Only the lines from the one containing "conduction bands 4.82" through the one containing "First-principles data" should be printed, exactly as they appear below, with both ends included.

Records contained in a dataset:
◆ ◆ ◆
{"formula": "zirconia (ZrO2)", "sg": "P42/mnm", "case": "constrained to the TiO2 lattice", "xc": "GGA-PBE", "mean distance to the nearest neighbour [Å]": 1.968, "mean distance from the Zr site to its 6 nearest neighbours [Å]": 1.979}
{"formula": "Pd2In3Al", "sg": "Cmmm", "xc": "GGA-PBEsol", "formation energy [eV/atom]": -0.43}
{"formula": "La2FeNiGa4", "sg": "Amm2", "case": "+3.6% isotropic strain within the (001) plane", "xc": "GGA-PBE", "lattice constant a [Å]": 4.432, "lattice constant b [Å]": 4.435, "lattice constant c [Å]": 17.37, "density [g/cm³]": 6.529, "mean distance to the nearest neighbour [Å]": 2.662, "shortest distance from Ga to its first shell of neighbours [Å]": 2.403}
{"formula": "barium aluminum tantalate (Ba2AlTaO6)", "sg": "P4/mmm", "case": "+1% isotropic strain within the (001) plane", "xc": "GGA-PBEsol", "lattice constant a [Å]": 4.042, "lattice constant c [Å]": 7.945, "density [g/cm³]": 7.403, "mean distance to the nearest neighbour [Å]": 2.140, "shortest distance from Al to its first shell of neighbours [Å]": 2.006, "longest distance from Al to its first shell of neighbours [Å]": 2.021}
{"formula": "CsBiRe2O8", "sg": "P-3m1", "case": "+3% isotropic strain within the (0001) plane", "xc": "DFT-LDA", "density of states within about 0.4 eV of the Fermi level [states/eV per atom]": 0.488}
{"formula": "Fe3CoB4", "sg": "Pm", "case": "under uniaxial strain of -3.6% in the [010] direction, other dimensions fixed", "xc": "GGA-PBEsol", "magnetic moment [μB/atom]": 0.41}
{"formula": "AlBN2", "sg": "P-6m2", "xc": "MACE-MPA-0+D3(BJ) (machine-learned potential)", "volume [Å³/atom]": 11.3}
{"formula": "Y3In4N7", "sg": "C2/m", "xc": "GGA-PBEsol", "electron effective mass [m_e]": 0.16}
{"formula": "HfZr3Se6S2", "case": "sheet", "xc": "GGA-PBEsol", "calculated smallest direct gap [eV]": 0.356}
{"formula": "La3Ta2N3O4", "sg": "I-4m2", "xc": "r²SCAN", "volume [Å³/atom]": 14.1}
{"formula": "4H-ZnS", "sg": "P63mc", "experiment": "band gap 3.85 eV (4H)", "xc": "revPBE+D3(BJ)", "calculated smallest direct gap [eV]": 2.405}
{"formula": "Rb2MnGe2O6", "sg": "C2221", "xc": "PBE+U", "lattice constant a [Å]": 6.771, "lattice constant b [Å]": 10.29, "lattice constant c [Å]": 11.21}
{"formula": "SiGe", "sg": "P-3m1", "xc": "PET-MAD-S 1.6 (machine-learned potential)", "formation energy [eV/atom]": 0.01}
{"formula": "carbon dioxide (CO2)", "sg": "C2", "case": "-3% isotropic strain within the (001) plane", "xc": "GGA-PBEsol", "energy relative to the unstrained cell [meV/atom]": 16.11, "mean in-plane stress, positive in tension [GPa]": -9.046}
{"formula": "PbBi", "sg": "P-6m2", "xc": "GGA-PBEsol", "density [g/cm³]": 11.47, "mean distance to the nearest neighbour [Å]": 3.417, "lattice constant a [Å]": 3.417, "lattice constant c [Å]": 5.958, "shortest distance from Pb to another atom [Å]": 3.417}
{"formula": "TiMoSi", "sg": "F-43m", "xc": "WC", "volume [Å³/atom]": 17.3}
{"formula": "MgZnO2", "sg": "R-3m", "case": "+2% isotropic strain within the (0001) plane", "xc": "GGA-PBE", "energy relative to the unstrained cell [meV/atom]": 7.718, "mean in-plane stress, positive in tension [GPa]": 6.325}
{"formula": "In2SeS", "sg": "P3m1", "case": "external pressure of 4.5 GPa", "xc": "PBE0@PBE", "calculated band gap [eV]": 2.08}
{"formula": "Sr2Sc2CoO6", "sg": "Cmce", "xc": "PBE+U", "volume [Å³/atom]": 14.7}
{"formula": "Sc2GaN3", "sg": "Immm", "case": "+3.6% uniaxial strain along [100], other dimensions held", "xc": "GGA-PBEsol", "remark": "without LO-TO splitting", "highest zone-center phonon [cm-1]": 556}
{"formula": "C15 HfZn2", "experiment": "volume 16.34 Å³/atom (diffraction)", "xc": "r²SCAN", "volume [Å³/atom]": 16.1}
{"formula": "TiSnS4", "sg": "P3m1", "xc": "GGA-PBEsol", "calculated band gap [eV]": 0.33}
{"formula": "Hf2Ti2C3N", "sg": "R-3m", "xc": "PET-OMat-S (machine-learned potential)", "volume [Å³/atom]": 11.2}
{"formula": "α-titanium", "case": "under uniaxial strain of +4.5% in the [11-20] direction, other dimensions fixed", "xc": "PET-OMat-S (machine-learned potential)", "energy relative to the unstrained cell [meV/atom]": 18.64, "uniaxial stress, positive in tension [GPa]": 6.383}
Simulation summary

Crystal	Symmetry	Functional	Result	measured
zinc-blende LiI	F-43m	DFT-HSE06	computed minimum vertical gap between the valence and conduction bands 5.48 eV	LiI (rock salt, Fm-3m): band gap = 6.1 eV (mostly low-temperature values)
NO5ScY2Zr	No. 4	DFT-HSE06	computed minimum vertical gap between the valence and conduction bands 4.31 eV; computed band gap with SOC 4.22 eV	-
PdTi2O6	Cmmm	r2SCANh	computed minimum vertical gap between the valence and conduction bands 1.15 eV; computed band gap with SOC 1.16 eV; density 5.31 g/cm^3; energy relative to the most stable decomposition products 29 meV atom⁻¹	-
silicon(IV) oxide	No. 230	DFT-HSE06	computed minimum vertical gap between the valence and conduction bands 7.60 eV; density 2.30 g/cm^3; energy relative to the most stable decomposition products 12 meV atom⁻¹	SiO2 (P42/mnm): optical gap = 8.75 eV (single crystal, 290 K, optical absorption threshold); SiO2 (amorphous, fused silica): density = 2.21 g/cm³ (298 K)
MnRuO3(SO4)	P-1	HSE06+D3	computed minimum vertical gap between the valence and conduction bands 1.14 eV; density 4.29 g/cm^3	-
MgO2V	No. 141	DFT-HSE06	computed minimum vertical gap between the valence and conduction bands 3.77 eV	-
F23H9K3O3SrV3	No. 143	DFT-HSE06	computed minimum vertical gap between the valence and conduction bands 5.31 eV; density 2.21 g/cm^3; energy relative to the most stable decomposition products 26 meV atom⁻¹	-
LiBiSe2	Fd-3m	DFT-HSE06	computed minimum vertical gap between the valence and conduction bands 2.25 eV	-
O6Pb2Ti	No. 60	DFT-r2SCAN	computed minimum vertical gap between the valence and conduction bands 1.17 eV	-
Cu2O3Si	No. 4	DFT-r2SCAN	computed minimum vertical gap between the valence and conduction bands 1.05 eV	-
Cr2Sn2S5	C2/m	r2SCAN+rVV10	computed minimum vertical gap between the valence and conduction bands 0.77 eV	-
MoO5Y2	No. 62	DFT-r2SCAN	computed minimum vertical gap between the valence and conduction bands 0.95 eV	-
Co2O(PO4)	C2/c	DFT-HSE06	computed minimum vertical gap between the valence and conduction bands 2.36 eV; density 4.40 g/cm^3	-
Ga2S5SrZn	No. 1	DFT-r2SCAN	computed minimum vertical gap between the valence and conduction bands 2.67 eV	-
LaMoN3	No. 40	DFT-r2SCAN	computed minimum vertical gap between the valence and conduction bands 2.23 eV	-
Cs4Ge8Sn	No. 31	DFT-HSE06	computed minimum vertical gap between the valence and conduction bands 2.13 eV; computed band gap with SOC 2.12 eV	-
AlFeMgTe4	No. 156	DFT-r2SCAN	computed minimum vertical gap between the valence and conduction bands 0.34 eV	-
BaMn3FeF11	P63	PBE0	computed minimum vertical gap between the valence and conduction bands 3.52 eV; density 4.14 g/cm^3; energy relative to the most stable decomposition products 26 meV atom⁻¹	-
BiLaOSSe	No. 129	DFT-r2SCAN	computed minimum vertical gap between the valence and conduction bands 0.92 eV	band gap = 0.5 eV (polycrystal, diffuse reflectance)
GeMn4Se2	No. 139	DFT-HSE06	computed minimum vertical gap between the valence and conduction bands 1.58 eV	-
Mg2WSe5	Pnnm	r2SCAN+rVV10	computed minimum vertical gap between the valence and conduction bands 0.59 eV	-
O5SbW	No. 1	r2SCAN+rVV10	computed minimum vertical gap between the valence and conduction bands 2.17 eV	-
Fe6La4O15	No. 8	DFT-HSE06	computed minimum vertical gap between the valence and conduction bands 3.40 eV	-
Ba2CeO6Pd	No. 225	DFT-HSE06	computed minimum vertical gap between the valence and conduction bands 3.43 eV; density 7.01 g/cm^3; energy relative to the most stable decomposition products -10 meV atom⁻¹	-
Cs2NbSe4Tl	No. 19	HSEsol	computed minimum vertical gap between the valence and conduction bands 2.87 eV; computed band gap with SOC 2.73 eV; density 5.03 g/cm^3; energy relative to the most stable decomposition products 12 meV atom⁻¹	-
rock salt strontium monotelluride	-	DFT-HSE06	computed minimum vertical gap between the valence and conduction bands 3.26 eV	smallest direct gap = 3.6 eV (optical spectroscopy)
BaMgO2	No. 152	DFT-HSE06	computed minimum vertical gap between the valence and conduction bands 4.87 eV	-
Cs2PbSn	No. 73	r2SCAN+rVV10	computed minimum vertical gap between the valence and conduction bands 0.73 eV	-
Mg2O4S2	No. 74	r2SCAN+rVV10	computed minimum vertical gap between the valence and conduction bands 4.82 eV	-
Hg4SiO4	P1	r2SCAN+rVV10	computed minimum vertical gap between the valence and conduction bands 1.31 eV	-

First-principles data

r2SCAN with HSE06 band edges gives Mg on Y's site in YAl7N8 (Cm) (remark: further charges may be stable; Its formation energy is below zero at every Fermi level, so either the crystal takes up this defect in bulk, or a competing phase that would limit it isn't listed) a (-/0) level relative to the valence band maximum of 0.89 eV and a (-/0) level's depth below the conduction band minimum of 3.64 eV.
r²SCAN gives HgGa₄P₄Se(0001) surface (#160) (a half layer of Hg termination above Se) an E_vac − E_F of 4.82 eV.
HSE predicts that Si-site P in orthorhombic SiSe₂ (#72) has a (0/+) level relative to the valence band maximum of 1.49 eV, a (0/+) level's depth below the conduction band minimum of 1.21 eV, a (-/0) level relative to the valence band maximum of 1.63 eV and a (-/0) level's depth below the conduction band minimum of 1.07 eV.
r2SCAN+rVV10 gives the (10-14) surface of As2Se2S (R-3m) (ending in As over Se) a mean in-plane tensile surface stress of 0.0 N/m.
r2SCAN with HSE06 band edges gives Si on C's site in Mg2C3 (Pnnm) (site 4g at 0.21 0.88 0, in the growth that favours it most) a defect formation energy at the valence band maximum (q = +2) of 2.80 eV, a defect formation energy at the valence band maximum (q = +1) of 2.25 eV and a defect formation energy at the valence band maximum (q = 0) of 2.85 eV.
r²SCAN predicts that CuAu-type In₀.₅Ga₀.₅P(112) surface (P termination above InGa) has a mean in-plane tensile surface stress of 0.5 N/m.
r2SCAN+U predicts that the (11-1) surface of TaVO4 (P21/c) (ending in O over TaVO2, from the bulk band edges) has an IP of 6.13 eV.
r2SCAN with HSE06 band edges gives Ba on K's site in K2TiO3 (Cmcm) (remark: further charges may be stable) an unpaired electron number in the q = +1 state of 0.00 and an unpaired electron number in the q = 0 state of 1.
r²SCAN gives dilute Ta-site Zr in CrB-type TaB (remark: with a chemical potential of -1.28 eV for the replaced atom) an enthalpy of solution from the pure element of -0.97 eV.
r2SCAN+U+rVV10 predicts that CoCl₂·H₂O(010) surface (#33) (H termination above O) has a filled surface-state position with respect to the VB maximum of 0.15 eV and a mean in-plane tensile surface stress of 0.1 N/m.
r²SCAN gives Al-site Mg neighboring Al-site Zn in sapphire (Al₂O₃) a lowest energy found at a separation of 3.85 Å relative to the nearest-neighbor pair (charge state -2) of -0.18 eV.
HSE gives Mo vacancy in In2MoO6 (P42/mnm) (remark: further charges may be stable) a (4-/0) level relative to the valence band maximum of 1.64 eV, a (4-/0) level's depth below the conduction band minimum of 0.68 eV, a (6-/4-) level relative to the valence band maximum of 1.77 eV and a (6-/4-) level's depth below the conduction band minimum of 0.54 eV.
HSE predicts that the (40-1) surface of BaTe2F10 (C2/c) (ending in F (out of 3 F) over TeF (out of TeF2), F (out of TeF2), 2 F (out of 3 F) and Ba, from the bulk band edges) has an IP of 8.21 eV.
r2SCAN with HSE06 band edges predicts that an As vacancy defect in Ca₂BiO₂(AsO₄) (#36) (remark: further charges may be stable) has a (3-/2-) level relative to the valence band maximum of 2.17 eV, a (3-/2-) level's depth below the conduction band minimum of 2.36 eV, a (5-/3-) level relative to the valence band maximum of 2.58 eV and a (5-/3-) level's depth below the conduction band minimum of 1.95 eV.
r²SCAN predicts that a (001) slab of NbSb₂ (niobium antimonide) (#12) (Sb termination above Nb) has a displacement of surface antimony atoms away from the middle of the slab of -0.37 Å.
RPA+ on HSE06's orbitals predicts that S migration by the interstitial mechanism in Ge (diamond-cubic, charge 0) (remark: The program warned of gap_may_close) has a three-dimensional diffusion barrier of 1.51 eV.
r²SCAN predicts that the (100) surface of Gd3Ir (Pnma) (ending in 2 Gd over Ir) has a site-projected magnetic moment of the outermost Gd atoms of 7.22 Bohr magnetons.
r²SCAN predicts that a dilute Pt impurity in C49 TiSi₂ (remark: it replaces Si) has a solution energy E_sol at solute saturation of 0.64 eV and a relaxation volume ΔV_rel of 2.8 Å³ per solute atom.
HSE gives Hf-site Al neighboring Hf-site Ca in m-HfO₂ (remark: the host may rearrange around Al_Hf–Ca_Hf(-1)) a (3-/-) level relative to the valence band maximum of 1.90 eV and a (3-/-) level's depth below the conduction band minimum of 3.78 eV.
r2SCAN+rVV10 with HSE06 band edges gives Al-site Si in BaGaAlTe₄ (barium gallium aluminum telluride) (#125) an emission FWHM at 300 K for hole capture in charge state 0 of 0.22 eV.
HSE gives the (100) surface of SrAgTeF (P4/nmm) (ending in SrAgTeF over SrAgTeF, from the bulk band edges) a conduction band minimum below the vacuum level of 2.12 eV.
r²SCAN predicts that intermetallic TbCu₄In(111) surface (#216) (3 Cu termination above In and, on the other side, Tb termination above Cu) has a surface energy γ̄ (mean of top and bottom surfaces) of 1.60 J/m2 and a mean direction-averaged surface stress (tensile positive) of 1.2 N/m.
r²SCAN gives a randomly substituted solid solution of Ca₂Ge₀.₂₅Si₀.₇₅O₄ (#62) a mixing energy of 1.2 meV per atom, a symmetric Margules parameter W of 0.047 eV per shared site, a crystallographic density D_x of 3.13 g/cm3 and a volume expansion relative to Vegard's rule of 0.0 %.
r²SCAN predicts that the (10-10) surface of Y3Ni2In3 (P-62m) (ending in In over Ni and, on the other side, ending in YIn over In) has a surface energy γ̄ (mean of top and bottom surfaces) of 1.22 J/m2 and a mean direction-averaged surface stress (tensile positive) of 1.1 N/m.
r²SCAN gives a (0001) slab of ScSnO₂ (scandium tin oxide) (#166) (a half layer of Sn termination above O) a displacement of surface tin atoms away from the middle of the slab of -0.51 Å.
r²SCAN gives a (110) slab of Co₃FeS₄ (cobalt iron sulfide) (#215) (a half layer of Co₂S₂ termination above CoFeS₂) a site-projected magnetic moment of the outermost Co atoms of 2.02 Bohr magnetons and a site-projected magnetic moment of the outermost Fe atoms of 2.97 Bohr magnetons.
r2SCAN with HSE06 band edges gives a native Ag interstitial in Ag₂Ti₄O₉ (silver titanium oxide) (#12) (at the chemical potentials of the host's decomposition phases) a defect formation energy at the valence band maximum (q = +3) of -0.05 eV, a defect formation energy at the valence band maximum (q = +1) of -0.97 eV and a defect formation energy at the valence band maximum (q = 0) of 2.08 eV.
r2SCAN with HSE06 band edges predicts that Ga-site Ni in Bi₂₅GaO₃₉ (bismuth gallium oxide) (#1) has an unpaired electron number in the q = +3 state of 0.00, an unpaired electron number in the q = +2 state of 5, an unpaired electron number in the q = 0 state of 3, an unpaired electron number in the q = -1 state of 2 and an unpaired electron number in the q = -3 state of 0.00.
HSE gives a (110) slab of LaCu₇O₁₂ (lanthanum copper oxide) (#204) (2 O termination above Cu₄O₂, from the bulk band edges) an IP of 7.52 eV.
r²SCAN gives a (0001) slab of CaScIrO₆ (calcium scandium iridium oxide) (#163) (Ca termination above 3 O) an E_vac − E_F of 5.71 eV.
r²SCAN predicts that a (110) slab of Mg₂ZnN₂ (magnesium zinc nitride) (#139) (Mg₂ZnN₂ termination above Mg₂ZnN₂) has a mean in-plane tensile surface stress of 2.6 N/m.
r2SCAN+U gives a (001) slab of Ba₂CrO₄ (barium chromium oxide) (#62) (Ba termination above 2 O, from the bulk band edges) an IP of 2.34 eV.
◆ ◆ ◆
**TASK OUTPUT**
Mg2O4S2	No. 74	r2SCAN+rVV10	computed minimum vertical gap between the valence and conduction bands 4.82 eV	-
Hg4SiO4	P1	r2SCAN+rVV10	computed minimum vertical gap between the valence and conduction bands 1.31 eV	-

First-principles data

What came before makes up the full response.